As I wrote the script, all the advice I’ve received from mentors, friends, script readers and the twitter community kept me sane and in check. I’ve been told that nowadays, scripts don’t have the luxury of 10 pages to hook a reader, it needs to be done on page 1. I’ve been told that the inciting incident should happen early, real early, earlier than page 10. The antagonist should have their motivations intertwined with the protagonist. I don’t know if I follow every rule of scriptwriting, I don’t think anyone does but I knew what type of script I was writing and I knew certain events had to happen. It may be cliched, but I think enough spin on it to be “the same, but different”.
There were times when I went off my outline and started writing freestyle. Adding aspects to scenes that didn’t need to be there but my initial thought was “Write everything down, kill your baby afterwards in the re-write”. So if my secondary character felt like going on a huge rant for the sake of it (and because I wanted to), I did it. Who's going to stop me? And then, come 30th November, after much internal fighting, loads of procrastination and times when I thought “what am I doing?” I finally typed the words FADE OUT.

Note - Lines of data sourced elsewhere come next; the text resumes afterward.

Calculated properties

LDA gives tetragonal strontium molybdenum tungsten oxide (Sr2MoWO8) (space group #82) a theoretical band gap of 3.83 eV.

HSE06 predicts that trigonal Lu-Zr-In compound LuZr3In2 (space group #164) (lattice fixed to that of HfZr3In2) has a theoretical band gap of 0.00 eV.

RS-DDH gives rhombohedral cadmium(II) telluride (space group #160) a theoretical band gap of 1.54 eV. Experimentally, CdTe (phase not stated) has a band gap of 1.5 eV (unstressed).

PBEsol+DMFT gives tetragonal V-Ir-Al compound VIrAl2 (space group #123) a theoretical band gap of 0.00 eV.

BEEF-vdW gives tetragonal Nb-Ag compound Nb2Ag (space group #139) a theoretical band gap of 0.00 eV.

r2SCAN gives trigonal lithium ruthenium fluoride (LiRuF6) (space group #149) (under biaxial strain of +2.4% in the (0001) plane) a theoretical band gap of 1.87 eV.

r²SCAN+D3(BJ) predicts that triclinic Ga1 H1 Te1 (space group #1) has a theoretical band gap of 1.58 eV.

HSE06 gives monoclinic Ag2 Ge1 S3 (space group #9) (under biaxial strain of -1% in the (010) plane) a theoretical band gap of 1.63 eV. When unstrained Ag2 Ge1 S3 (Cmc21) is measured, the band gap is 2.04 eV (powder, UV-vis diffuse reflectance).

HSE12 predicts that hexagonal Cd-Ti compound CdTi (space group #187) (lattice fixed to that of MgTi) has a theoretical band gap of 0.00 eV.

DD-RSH-CAM predicts that monoclinic Ga1 In1 S2 Se1 (space group #8) (under biaxial strain of +1.5% in the (001) plane) has a theoretical band gap of 1.82 eV.

PBEsol gives tetragonal strontium manganese tin oxide (Sr2MnSnO6) (space group #87) (lattice fixed to that of Sr2TiSnO6) a theoretical band gap of 0.63 eV.

HSE06 gives hexagonal Ba1 Cl1 H1 O1 (space group #186) a theoretical band gap of 6.23 eV.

It felt good, like eating cold pizza. What I’ve written is a rambling mess, I know that. But it’s my rambling mess and that’s when I realised what ZD30SCRIPT was all about. It was about getting over those hurdles that stopped you from writing a script in the first place. 30 days ago, I had an incoherent jumbled set of notes. Now, I have a script which I can say: “Yeah, I did this”. Much like my future as a scriptwriter, I don’t know what will happen to this script but I do know that I now have a script that I can add to my portfolio which thankfully is ever expanding with short films. To have written three feature length scripts feels good. Each one is different, each one is set in a different genre but I like to think that it has my style of writing running through all of them which readers or agents can identify with.
So thank you Scott and thank you to all the writers who took part in ZDSCRIPT30. All the messages on Twitter, the posts on Facebook, the comments of motivation and just knowing that there is a group of writers out there going through the same struggle just like you are. And then, at the end of the day, you get to type: FADE OUT and you remember why you did in it the first place….because writing is our passion, it’s in our blood, and we wouldn’t have it any other way.